New galleries are opening, says Bonnie Clearwater, the director of the Museum of Contemporary Art, North Miami (MoCA). “Two large, serious galleries recently opened near MoCA where there is inexpensive warehouse space [Bridge Red Studios and Dezer Schaulhalle]. This is a good sign,” she says. Bridge Red is not primarily concerned with commercial success, says Robert Thiele, who co-founded the space: “We tend to work with artists who either don’t want to sell their work or whose pieces are difficult. It’s not our main focus.”
Meanwhile, although the New World School of the Arts is a top-ranked high school, Miami needs a graduate school to encourage more teachers and artists into the area. Los Angeles stands as a good counterpoint: famous first for its art schools and artists producing challenging work, the museums and market gradually followed. “For decades, LA collectors felt that New York galleries sent their seconds to LA, even when that wasn’t the case,” says art adviser Allan Schwartzman. “This only shifted in recent years as more and more collectors developed an awareness that some of the most important artists of recent decades were formed in, and chose to live in, LA.” Miami-born adviser Lisa Schiff agrees: “If the MFA programmes improve and the art community [in Miami] grows, it might give rise to a commercial scene similar to the one LA has slowly achieved.”
Equally important are the public and private museums, which, as they develop, will help foster recognition for Miami’s artists as well as galvanise local support for the arts. Of the public museums, Clearwater has popular backing and is leading MoCA towards a $12.5m upgrade by 2014. The Miami Art Museum has had a rockier path. Nonetheless, building work is under way on its new space, scheduled to open in 2013, a $220m project. Such institutional growth is “the next step”, says Schiff. She adds that while Miami’s commercial scene “might not seem dynamic, it’s 100% more so than it was in the 1970s. It will get there—it just might take another 20 years.”
Perhaps times have changed, though, and galleries themselves are less vital—as was concluded in a report produced by the dealers federation Cinoa (Confédération Internationale des Négociants en Oeuvres d’Art) earlier this year. “Art fairs themselves are eroding the gallery scene everywhere,” says Jeff Rabin of art advisers Artvest Partners. David Maupin of Lehmann Maupin gallery (K15) agrees: “The collecting public travels more than ever. It’s mathematical—there is a correlation between the increase in art fairs and decrease in the number of smaller galleries in cities other than London or New York. I don’t need to open a gallery in Miami because the people I see there during the fair I also see at the other major art events.”

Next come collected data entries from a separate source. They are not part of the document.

Estimated by a model fitted to DFT

Task: estimate the ML-predicted r2SCAN+rVV10 result for tetragonal Ti3Ge(101)/tetragonal Nb5Te4(100).
Answer: work of separation W_sep 2.05 J/m2

Q: What does ML-predicted r2SCAN+rVV10 give for I4/mcm Mo5Si3(101) on C2/m TaSb2(10-1)?
A: The work of separation W_sep is 2.38 J/m2.

Task: estimate the ML-predicted r2SCAN+rVV10 result for cubic Laves phase MgCu2(111)/tetragonal Zr2Ni(101).
Answer: work of separation W_sep 3.41 J/m2

Q: What does ML-predicted r2SCAN+rVV10 give for δ-TaNi3(010)/tetragonal LaOF(100) (remark: this method failed a lab check: work of separation)?
A: The work of separation W_sep is 1.95 J/m2.

Q: What does ML-predicted r2SCAN+rVV10 give for hexagonal WB2(0001)/rhombohedral NaYS2(0001) (remark: this method failed a lab check: work of separation)?
A: The work of separation W_sep is 0.48 J/m2.

Task: estimate the ML-predicted r2SCAN+rVV10 result for hexagonal LaZn5(0001)/body-centered cubic Ta(111).
Answer: work of separation W_sep 3.65 J/m2

Q: What does ML-predicted r2SCAN+rVV10 give for trigonal CaZn2As2(0001)/trigonal MgO2H2(0001)?
A: The work of separation W_sep is 0.37 J/m2.

Q: What does ML-predicted r2SCAN+rVV10 give for C2/m SrBi2O4(100) on I-42d SiO2(100)?
A: The work of separation W_sep is 0.81 J/m2.

Task: estimate the ML-predicted r2SCAN+rVV10 result for P63/mmc NiSb(0001) on Pnma Ni2Si(101).
Answer: work of separation W_sep 3.65 J/m2

Task: estimate the ML-predicted r2SCAN+rVV10 result for cubic SrHg(100)/orthorhombic TiGe2(111).
Answer: work of separation W_sep 1.93 J/m2

Q: What does ML-predicted r2SCAN+rVV10 give for cubic RbI(110)/cubic Cu3VS4(110)?
A: The work of separation W_sep is 0.79 J/m2.

Task: estimate the ML-predicted r2SCAN+rVV10 result for face-centered cubic Pd(110)/orthorhombic BaCl2(001) (remark: this method failed a lab check: work of separation).
Answer: work of separation W_sep 0.9 J/m2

The greater danger is that Miami’s future focus could shift away from art to gambling, should a state bill proposing three casino resorts in the Miami-Dade county be passed. The convention centre, home to the fair, would be the best venue, according to art buyer and Las Vegas businessman Steve Wynn. He is in favour of the project and says that Miami is the “greatest site for a destination resort in the United States”, according to the Miami Herald. Local gallerists disagree. The casinos would attract “a lot of people who are not necessarily culturally minded,” says Snitzer, adding: “They would put a huge thorn in the side of things, just when culture is going along nicely and there is a real interest in aspiring for more. That message will change if the casinos come in.”